Fig. 2: Predictions of the interannual variability of the Amazon and Congo rivers based on observed and model-simulated sea surface temperatures compared with climatology.
From: Explainable deep learning for insights in El Niño and river flows

River flow ground truth observations (black) and predictions using different predictors from January 2003 to December 2005 for Amazon (a) and Congo (b) iver. The predictors are mean Niño 3.4 calculated from 32 Earth System Models (ESM) (ESM Mean Niño 3.4), Niño 3.4 calculated from each of 32 ESMs (ESM Niño 3.4), Niño 3.4 index from NOAA (Niño 3.4), Niño 3.4 calculated from 3 reanalysis (Reanalysis Mean Niño 3.4), Niño 3.4 calculated from each of 3 Reanalysis (Reanalysis Niño 3.4), Niño 3.4 anomaly (Niño 3.4 index calculated by NOAA from HadISST1), sea surface temperature (SST) from 32 ESMs (ESM SST, light purple) and SST from 3 reanalysis (Reanalysis SST, gray).
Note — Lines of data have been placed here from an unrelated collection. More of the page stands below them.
Relaxed crystal structures

Cu8Ga7TcO16 (P1), relaxed in r2SCAN:
{"group": "P1", "cell": {"a": 7.566, "b": 8.286, "c": 8.291, "alpha": 78.2, "beta": 117.05, "gamma": 66.5}, "sites": [["Cu", "1a", 0.9867, 0.0813, 0.0388], ["Cu", "1a", 0.1275, 0.1121, 0.7868], ["Cu", "1a", 0.7109, 0.7632, 0.9308], ["Cu", "1a", 0.4527, 0.4627, 0.9556], ["Cu", "1a", 1.0282, 0.5889, 0.631], ["Cu", "1a", 0.0971, 0.6868, 0.2352], ["Cu", "1a", 0.7239, 0.214, 0.4772], ["Cu", "1a", 0.5477, 0.948, 0.4747], ["Tc", "1a", 0.9345, 0.8893, 0.7973], ["Ga", "1a", 0.1804, 0.8814, 0.5513], ["Ga", "1a", 0.6609, 0.5044, 0.6693], ["Ga", "1a", 0.4547, 0.2432, 0.716], ["Ga", "1a", 1.0034, 0.3434, 0.3194], ["Ga", "1a", 0.1837, 0.3635, 1.0461], ["Ga", "1a", 0.6698, -0.0081, 0.1765], ["Ga", "1a", 0.5273, 0.679, 0.2229], ["O", "1a", 1.0593, 0.6169, 1.0213], ["O", "1a", 0.1682, 0.7317, 0.7414], ["O", "1a", 0.6464, 0.3299, 0.839], ["O", "1a", 0.4943, 0.0403, 0.905], ["O", "1a", 0.9842, 0.3968, 0.7849], ["O", "1a", 0.2123, 0.8863, 1.0119], ["O", "1a", 0.6863, 0.5564, 0.1235], ["O", "1a", 0.4964, 0.7551, 0.6462], ["O", "1a", 1.0279, 0.1451, 0.501], ["O", "1a", 0.1483, 0.2129, 0.2144], ["O", "1a", 0.655, 0.812, 0.3363], ["O", "1a", 0.5306, 0.5158, 0.4136], ["O", "1a", 0.988, 0.9029, 0.2971], ["O", "1a", 0.1515, 0.4385, 0.4827], ["O", "1a", 0.5962, 0.1108, 0.6041], ["O", "1a", 0.5113, 0.2369, 0.1669]]}

Cu8FeGa7O16 (P1), relaxed in r2SCAN:
{"group": "P1", "cell": {"a": 7.56, "b": 8.403, "c": 8.371, "alpha": 78.34, "beta": 117.08, "gamma": 65.07}, "sites": [["Cu", "1a", 0.9867, 0.0813, 0.0388], ["Cu", "1a", 0.0637, 0.1305, 0.7614], ["Cu", "1a", 0.6093, 0.7695, 0.8913], ["Cu", "1a", 0.3807, 0.4705, 0.9023], ["Cu", "1a", 0.9524, 0.5956, 0.5846], ["Cu", "1a", 0.027, 0.6791, 0.1976], ["Cu", "1a", 0.6655, 0.2114, 0.445], ["Cu", "1a", 0.4994, 0.9486, 0.4319], ["Fe", "1a", 0.9118, 0.8331, 0.7668], ["Ga", "1a", 0.1047, 0.8988, 0.4845], ["Ga", "1a", 0.5824, 0.5152, 0.6165], ["Ga", "1a", 0.4097, 0.2369, 0.6649], ["Ga", "1a", 0.9242, 0.3546, 0.281], ["Ga", "1a", 0.1037, 0.3729, 1.0011], ["Ga", "1a", 0.5936, 0.0069, 0.1189], ["Ga", "1a", 0.4341, 0.7028, 0.1683], ["O", "1a", 0.9568, 0.6283, 0.968], ["O", "1a", 0.0916, 0.7414, 0.6611], ["O", "1a", 0.5713, 0.3422, 0.7817], ["O", "1a", 0.4262, 0.0548, 0.8501], ["O", "1a", 0.9108, 0.4142, 0.7333], ["O", "1a", 0.1093, 0.9017, 0.9437], ["O", "1a", 0.5985, 0.5665, 0.0779], ["O", "1a", 0.4298, 0.7685, 0.5933], ["O", "1a", 0.9546, 0.153, 0.457], ["O", "1a", 0.0727, 0.2304, 0.1747], ["O", "1a", 0.573, 0.8301, 0.2725], ["O", "1a", 0.4491, 0.5332, 0.3601], ["O", "1a", 0.9138, 0.9193, 0.2322], ["O", "1a", 0.0888, 0.4396, 0.4383], ["O", "1a", 0.5771, 0.0834, 0.5846], ["O", "1a", 0.4292, 0.2537, 0.1073]]}

Cu8Ga7NbO16 (P1), relaxed in r2SCAN:
{"group": "P1", "cell": {"a": 7.752, "b": 8.61, "c": 8.285, "alpha": 76.5, "beta": 114.39, "gamma": 62.97}, "sites": [["Cu", "1a", 0.9867, 0.0813, 0.0388], ["Cu", "1a", 0.0572, 0.1673, 0.6813], ["Cu", "1a", 0.6662, 0.741, 0.8422], ["Cu", "1a", 0.4045, 0.4731, 0.8959], ["Cu", "1a", 0.9526, 0.6001, 0.5942], ["Cu", "1a", 0.2114, 0.5823, 0.3091], ["Cu", "1a", 0.5522, 0.3319, 0.2871], ["Cu", "1a", 0.531, 0.9625, 0.4327], ["Nb", "1a", 0.9701, 0.8104, 0.7963], ["Ga", "1a", 0.1529, 0.8953, 0.4768], ["Ga", "1a", 0.6452, 0.4824, 0.6388], ["Ga", "1a", 0.4537, 0.2224, 0.6701], ["Ga", "1a", 0.9928, 0.3547, 0.2785], ["Ga", "1a", 0.1346, 0.3791, 0.956], ["Ga", "1a", 0.6714, -0.0187, 0.1266], ["Ga", "1a", 0.5019, 0.7067, 0.1623], ["O", "1a", 0.9774, 0.6781, 1.0146], ["O", "1a", 0.125, 0.7501, 0.6528], ["O", "1a", 0.5713, 0.3467, 0.7727], ["O", "1a", 0.5018, 0.0237, 0.867], ["O", "1a", 0.9787, 0.2691, 0.8383], ["O", "1a", 0.1776, 0.8696, 0.9431], ["O", "1a", 0.669, 0.5673, 0.0755], ["O", "1a", 0.4771, 0.7469, 0.5891], ["O", "1a", 1.0309, 0.1429, 0.4552], ["O", "1a", 0.1833, 0.2395, 0.202], ["O", "1a", 0.6428, 0.8129, 0.2855], ["O", "1a", 0.5217, 0.5305, 0.368], ["O", "1a", 0.9764, 0.9118, 0.2303], ["O", "1a", 0.1308, 0.4338, 0.4536], ["O", "1a", 0.6529, 0.0743, 0.5982], ["O", "1a", 0.4907, 0.227, 0.1108]]}

Cu8Ga7OsO16 (P1), relaxed in r2SCAN:
{"group": "P1", "cell": {"a": 7.569, "b": 8.272, "c": 8.235, "alpha": 77.09, "beta": 117.13, "gamma": 67.76}, "sites": [["Cu", "1a", 0.9867, 0.0813, 0.0388], ["Cu", "1a", 0.1132, 0.1633, 0.8116], ["Cu", "1a", 0.6829, 0.7843, 0.9069], ["Cu", "1a", 0.4459, 0.4829, 0.9286], ["Cu", "1a", 1.0398, 0.5928, 0.5978], ["Cu", "1a", 0.0719, 0.718, 0.2069], ["Cu", "1a", 0.7277, 0.2226, 0.4887], ["Cu", "1a", 0.5329, 0.9612, 0.4663], ["Os", "1a", 0.912, 0.8932, 0.7943], ["Ga", "1a", 0.1542, 0.9009, 0.5393], ["Ga", "1a", 0.6526, 0.5272, 0.6635], ["Ga", "1a", 0.443, 0.2636, 0.7055], ["Ga", "1a", 0.9836, 0.3564, 0.3065], ["Ga", "1a", 0.1835, 0.3813, 1.0495], ["Ga", "1a", 0.6464, 0.0122, 0.1647], ["Ga", "1a", 0.5067, 0.6933, 0.2045], ["O", "1a", 1.1407, 0.6148, 1.0484], ["O", "1a", 0.1286, 0.7513, 0.723], ["O", "1a", 0.6426, 0.3432, 0.8334], ["O", "1a", 0.4744, 0.0629, 0.8916], ["O", "1a", 0.9708, 0.4353, 0.7789], ["O", "1a", 0.2023, 0.902, 0.9817], ["O", "1a", 0.6736, 0.5755, 0.1079], ["O", "1a", 0.4653, 0.7746, 0.629], ["O", "1a", 1.0107, 0.1594, 0.495], ["O", "1a", 0.1385, 0.228, 0.2098], ["O", "1a", 0.6384, 0.8239, 0.3273], ["O", "1a", 0.5429, 0.519, 0.4176], ["O", "1a", 0.9644, 0.9202, 0.2804], ["O", "1a", 0.1441, 0.4532, 0.4595], ["O", "1a", 0.5899, 0.1216, 0.6014], ["O", "1a", 0.5046, 0.2509, 0.1609]]}

Cu8FeGa7O16 (P1), relaxed in HSEsol:
{"group": "P1", "cell": {"a": 7.531, "b": 8.329, "c": 8.372, "alpha": 78.12, "beta": 116.74, "gamma": 64.58}, "sites": [["Cu", "1a", 0.9867, 0.0813, 0.0388], ["Cu", "1a", 0.1073, 0.117, 0.734], ["Cu", "1a", 0.6251, 0.7621, 0.876], ["Cu", "1a", 0.4358, 0.4623, 0.9023], ["Cu", "1a", 0.9843, 0.5838, 0.5726], ["Cu", "1a", 0.0866, 0.65, 0.213], ["Cu", "1a", 0.6679, 0.2317, 0.4112], ["Cu", "1a", 0.5193, 0.9447, 0.4267], ["Fe", "1a", 0.9588, 0.8383, 0.7755], ["Ga", "1a", 0.1362, 0.8877, 0.4836], ["Ga", "1a", 0.6266, 0.5071, 0.6152], ["Ga", "1a", 0.4531, 0.2257, 0.6617], ["Ga", "1a", 0.9647, 0.3461, 0.2781], ["Ga", "1a", 0.1347, 0.3746, 0.9956], ["Ga", "1a", 0.628, 0.006, 0.1155], ["Ga", "1a", 0.4711, 0.7056, 0.1652], ["O", "1a", 0.9901, 0.6343, 0.9581], ["O", "1a", 0.1123, 0.7392, 0.6573], ["O", "1a", 0.6044, 0.3379, 0.7721], ["O", "1a", 0.4769, 0.0456, 0.853], ["O", "1a", 0.9549, 0.3994, 0.7397], ["O", "1a", 0.1469, 0.9094, 0.9426], ["O", "1a", 0.6374, 0.5614, 0.0799], ["O", "1a", 0.4609, 0.7609, 0.5907], ["O", "1a", 0.9909, 0.1459, 0.4511], ["O", "1a", 0.1101, 0.2275, 0.1694], ["O", "1a", 0.6096, 0.8294, 0.2689], ["O", "1a", 0.488, 0.5347, 0.3573], ["O", "1a", 0.9508, 0.909, 0.2332], ["O", "1a", 0.1311, 0.4277, 0.4359], ["O", "1a", 0.6243, 0.0728, 0.5835], ["O", "1a", 0.4599, 0.2543, 0.101]]}

Cu8Ga7OsO16 (P1), relaxed in r2SCANh:
{"group": "P1", "cell": {"a": 7.56, "b": 8.293, "c": 8.244, "alpha": 77.07, "beta": 117.05, "gamma": 67.46}, "sites": [["Cu", "1a", 0.9867, 0.0813, 0.0388], ["Cu", "1a", 0.1079, 0.1579, 0.8023], ["Cu", "1a", 0.6693, 0.7837, 0.9004], ["Cu", "1a", 0.4486, 0.4749, 0.9329], ["Cu", "1a", 1.03, 0.5916, 0.5942], ["Cu", "1a", 0.0634, 0.719, 0.2], ["Cu", "1a", 0.7177, 0.2224, 0.4764], ["Cu", "1a", 0.5199, 0.9602, 0.4563], ["Os", "1a", 0.9041, 0.8914, 0.7823], ["Ga", "1a", 0.1502, 0.8959, 0.5355], ["Ga", "1a", 0.6447, 0.5236, 0.6553], ["Ga", "1a", 0.4412, 0.2577, 0.6995], ["Ga", "1a", 0.9796, 0.3529, 0.3057], ["Ga", "1a", 0.1723, 0.3799, 1.0417], ["Ga", "1a", 0.6404, 0.0102, 0.1595], ["Ga", "1a", 0.4987, 0.6938, 0.1976], ["O", "1a", 1.1143, 0.6164, 1.0361], ["O", "1a", 0.1287, 0.7461, 0.7203], ["O", "1a", 0.6329, 0.342, 0.8225], ["O", "1a", 0.4749, 0.0593, 0.888], ["O", "1a", 0.9635, 0.43, 0.7742], ["O", "1a", 0.191, 0.8984, 0.9767], ["O", "1a", 0.6698, 0.5722, 0.107], ["O", "1a", 0.4615, 0.77, 0.6244], ["O", "1a", 1.0061, 0.1542, 0.4902], ["O", "1a", 0.1296, 0.2289, 0.2044], ["O", "1a", 0.6265, 0.8254, 0.3168], ["O", "1a", 0.5329, 0.5196, 0.4083], ["O", "1a", 0.9593, 0.9158, 0.2781], ["O", "1a", 0.1391, 0.4466, 0.4602], ["O", "1a", 0.5831, 0.1186, 0.5923], ["O", "1a", 0.4932, 0.2491, 0.1528]]}

Cu8CoGa7O16 (P1), relaxed in r2SCAN:
{"group": "P1", "cell": {"a": 7.542, "b": 8.374, "c": 8.437, "alpha": 77.84, "beta": 117.11, "gamma": 65.4}, "sites": [["Cu", "1a", 0.9867, 0.0813, 0.0388], ["Cu", "1a", 0.0649, 0.102, 0.7236], ["Cu", "1a", 0.6156, 0.7671, 0.873], ["Cu", "1a", 0.3722, 0.4769, 0.8887], ["Cu", "1a", 0.9462, 0.59, 0.5783], ["Cu", "1a", 0.0354, 0.6709, 0.1864], ["Cu", "1a", 0.6524, 0.2092, 0.4239], ["Cu", "1a", 0.5006, 0.9405, 0.4214], ["Co", "1a", 0.9112, 0.8472, 0.7567], ["Ga", "1a", 0.1012, 0.8921, 0.4723], ["Ga", "1a", 0.583, 0.5073, 0.6094], ["Ga", "1a", 0.4046, 0.2324, 0.6511], ["Ga", "1a", 0.9165, 0.3596, 0.2649], ["Ga", "1a", 0.097, 0.3754, 0.9845], ["Ga", "1a", 0.5896, 0.0057, 0.1064], ["Ga", "1a", 0.4304, 0.7027, 0.1601], ["O", "1a", 0.9542, 0.6311, 0.9522], ["O", "1a", 0.0804, 0.74, 0.646], ["O", "1a", 0.5644, 0.3375, 0.7706], ["O", "1a", 0.4243, 0.0483, 0.8408], ["O", "1a", 0.9117, 0.4011, 0.7261], ["O", "1a", 0.1081, 0.9112, 0.9408], ["O", "1a", 0.5871, 0.5682, 0.0653], ["O", "1a", 0.4294, 0.7615, 0.5878], ["O", "1a", 0.9467, 0.1522, 0.437], ["O", "1a", 0.0613, 0.239, 0.1582], ["O", "1a", 0.5772, 0.8245, 0.2652], ["O", "1a", 0.4395, 0.5343, 0.3496], ["O", "1a", 0.9128, 0.9117, 0.2216], ["O", "1a", 0.0825, 0.4393, 0.4267], ["O", "1a", 0.5623, 0.0849, 0.5643], ["O", "1a", 0.426, 0.2529, 0.0937]]}

Cu8Ga7RuO16 (P1), relaxed in r2SCAN:
{"group": "P1", "cell": {"a": 7.638, "b": 8.373, "c": 8.206, "alpha": 77.52, "beta": 115.94, "gamma": 65.27}, "sites": [["Cu", "1a", 0.9867, 0.0813, 0.0388], ["Cu", "1a", 0.1031, 0.157, 0.7982], ["Cu", "1a", 0.6891, 0.7853, 0.8988], ["Cu", "1a", 0.5168, 0.4491, 1.0053], ["Cu", "1a", 0.9404, 0.6591, 0.5583], ["Cu", "1a", 0.0636, 0.7177, 0.2013], ["Cu", "1a", 0.7216, 0.223, 0.4722], ["Cu", "1a", 0.5108, 0.9699, 0.4523], ["Ru", "1a", 0.9156, 0.8827, 0.7487], ["Ga", "1a", 0.1566, 0.8837, 0.5413], ["Ga", "1a", 0.6352, 0.5206, 0.6477], ["Ga", "1a", 0.4401, 0.2591, 0.6884], ["Ga", "1a", 0.9892, 0.351, 0.3172], ["Ga", "1a", 0.1545, 0.3784, 1.0282], ["Ga", "1a", 0.6401, 0.0081, 0.1471], ["Ga", "1a", 0.4831, 0.7015, 0.1838], ["O", "1a", 1.0406, 0.6288, 1.0052], ["O", "1a", 0.18, 0.6931, 0.7349], ["O", "1a", 0.6256, 0.3408, 0.8168], ["O", "1a", 0.479, 0.0545, 0.877], ["O", "1a", 0.9517, 0.4317, 0.7585], ["O", "1a", 0.1703, 0.9053, 0.9604], ["O", "1a", 0.6758, 0.5759, 0.1059], ["O", "1a", 0.4644, 0.7733, 0.6181], ["O", "1a", 1.011, 0.1488, 0.4951], ["O", "1a", 0.1299, 0.2241, 0.2055], ["O", "1a", 0.6036, 0.8362, 0.2953], ["O", "1a", 0.5174, 0.526, 0.3938], ["O", "1a", 0.9587, 0.9199, 0.2771], ["O", "1a", 0.124, 0.4523, 0.4715], ["O", "1a", 0.5778, 0.1324, 0.5721], ["O", "1a", 0.47, 0.2553, 0.1256]]}

Cu8NiGa7O16 (P1), relaxed in r2SCAN:
{"group": "P1", "cell": {"a": 7.48, "b": 8.614, "c": 8.096, "alpha": 76.69, "beta": 114.38, "gamma": 64.66}, "sites": [["Cu", "1a", 0.9867, 0.0813, 0.0388], ["Cu", "1a", 0.0499, 0.1602, 0.7595], ["Cu", "1a", 0.6689, 0.7913, 0.9038], ["Cu", "1a", 0.4503, 0.4745, 0.9496], ["Cu", "1a", 1.0149, 0.5981, 0.5445], ["Cu", "1a", 0.0554, 0.6913, 0.2242], ["Cu", "1a", 0.5493, 0.3158, 0.3165], ["Cu", "1a", 0.4954, 0.951, 0.498], ["Ni", "1a", 0.9029, 0.8512, 0.7831], ["Ga", "1a", 0.1, 0.905, 0.5034], ["Ga", "1a", 0.5909, 0.5262, 0.6161], ["Ga", "1a", 0.44, 0.2345, 0.6581], ["Ga", "1a", 0.9362, 0.3473, 0.2901], ["Ga", "1a", 0.1001, 0.382, 0.9937], ["Ga", "1a", 0.6041, 0.0124, 0.1212], ["Ga", "1a", 0.4456, 0.7299, 0.1599], ["O", "1a", 1.0046, 0.6106, 1.0045], ["O", "1a", 0.09, 0.7365, 0.6786], ["O", "1a", 0.5773, 0.3478, 0.7796], ["O", "1a", 0.4487, 0.0554, 0.8495], ["O", "1a", 0.9136, 0.4296, 0.7247], ["O", "1a", 0.1234, 0.9145, 0.9356], ["O", "1a", 0.6262, 0.5821, 0.0784], ["O", "1a", 0.4176, 0.7756, 0.5819], ["O", "1a", 0.9608, 0.1545, 0.4768], ["O", "1a", 0.075, 0.2284, 0.1719], ["O", "1a", 0.58, 0.8439, 0.2804], ["O", "1a", 0.4573, 0.5518, 0.3528], ["O", "1a", 0.9176, 0.9438, 0.2324], ["O", "1a", 0.1131, 0.4219, 0.4409], ["O", "1a", 0.5962, 0.1151, 0.5479], ["O", "1a", 0.4205, 0.2643, 0.0824]]}

Cu8Ga7MoO16 (P1), relaxed in r2SCAN:
{"group": "P1", "cell": {"a": 7.593, "b": 8.325, "c": 8.315, "alpha": 78.24, "beta": 117.08, "gamma": 66.16}, "sites": [["Cu", "1a", 0.9867, 0.0813, 0.0388], ["Cu", "1a", 0.1253, 0.1184, 0.786], ["Cu", "1a", 0.7014, 0.767, 0.9314], ["Cu", "1a", 0.4542, 0.4662, 0.9484], ["Cu", "1a", 1.0214, 0.5906, 0.6236], ["Cu", "1a", 0.0939, 0.688, 0.2329], ["Cu", "1a", 0.723, 0.2197, 0.4742], ["Cu", "1a", 0.5377, 0.9501, 0.4695], ["Mo", "1a", 0.9395, 0.8788, 0.8032], ["Ga", "1a", 0.1782, 0.886, 0.545], ["Ga", "1a", 0.6601, 0.5073, 0.6664], ["Ga", "1a", 0.4557, 0.2455, 0.711], ["Ga", "1a", 1.0013, 0.3446, 0.3175], ["Ga", "1a", 0.184, 0.3601, 1.047], ["Ga", "1a", 0.6672, -0.0016, 0.1716], ["Ga", "1a", 0.5286, 0.6834, 0.2221], ["O", "1a", 1.0585, 0.6141, 1.0217], ["O", "1a", 0.1568, 0.7391, 0.7284], ["O", "1a", 0.6449, 0.3331, 0.834], ["O", "1a", 0.4932, 0.0456, 0.9005], ["O", "1a", 0.984, 0.4003, 0.7832], ["O", "1a", 0.2122, 0.8875, 1.0084], ["O", "1a", 0.6835, 0.5589, 0.1207], ["O", "1a", 0.4962, 0.7577, 0.645], ["O", "1a", 1.0262, 0.1479, 0.4992], ["O", "1a", 0.1482, 0.2121, 0.2147], ["O", "1a", 0.6544, 0.8176, 0.3312], ["O", "1a", 0.528, 0.5222, 0.4098], ["O", "1a", 0.9861, 0.9079, 0.2912], ["O", "1a", 0.1521, 0.4405, 0.4759], ["O", "1a", 0.6054, 0.1079, 0.605], ["O", "1a", 0.5078, 0.2432, 0.1618]]}

Cu8Ga7WO16 (P1), relaxed in r2SCAN:
{"group": "P1", "cell": {"a": 7.566, "b": 8.295, "c": 8.307, "alpha": 77.88, "beta": 117.2, "gamma": 67}, "sites": [["Cu", "1a", 0.9867, 0.0813, 0.0388], ["Cu", "1a", 0.1183, 0.124, 0.7888], ["Cu", "1a", 0.6937, 0.7722, 0.9247], ["Cu", "1a", 0.4524, 0.4716, 0.9424], ["Cu", "1a", 1.0376, 0.5801, 0.6215], ["Cu", "1a", 0.0834, 0.6982, 0.2249], ["Cu", "1a", 0.7216, 0.2205, 0.476], ["Cu", "1a", 0.5386, 0.9515, 0.4731], ["W", "1a", 0.9307, 0.888, 0.8073], ["Ga", "1a", 0.1735, 0.8862, 0.5495], ["Ga", "1a", 0.6609, 0.5095, 0.6708], ["Ga", "1a", 0.4487, 0.2513, 0.7157], ["Ga", "1a", 0.9992, 0.3445, 0.3161], ["Ga", "1a", 0.1876, 0.3627, 1.05], ["Ga", "1a", 0.6638, 0.0003, 0.1754], ["Ga", "1a", 0.5318, 0.6805, 0.2272], ["O", "1a", 1.0833, 0.6117, 1.0311], ["O", "1a", 0.1426, 0.7454, 0.7315], ["O", "1a", 0.6485, 0.3324, 0.8411], ["O", "1a", 0.4853, 0.0497, 0.9037], ["O", "1a", 0.9832, 0.4043, 0.7867], ["O", "1a", 0.2174, 0.8828, 1.0149], ["O", "1a", 0.6835, 0.5601, 0.1223], ["O", "1a", 0.4907, 0.7579, 0.6483], ["O", "1a", 1.0269, 0.1478, 0.5016], ["O", "1a", 0.1475, 0.2133, 0.2148], ["O", "1a", 0.6569, 0.8156, 0.3392], ["O", "1a", 0.5329, 0.5188, 0.4171], ["O", "1a", 0.9832, 0.9074, 0.2945], ["O", "1a", 0.1517, 0.4428, 0.4718], ["O", "1a", 0.6014, 0.1103, 0.6126], ["O", "1a", 0.5112, 0.2434, 0.167]]}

Seasonality was subsequently added to the predictions of river flow anomaly based on Niño 3.4 anomaly to generate absolute river flow. The brown line is the historical average prediction result. For models using El Niño–Southern Oscillation (ENSO) index as predictor, we applied six models [linear regression, ridge regression, elastic net regression, random forest regression and deep neural network regression] and use their ensemble as the final prediction. The shaded areas are 1 standard deviation for ensemble methods and historical averaging.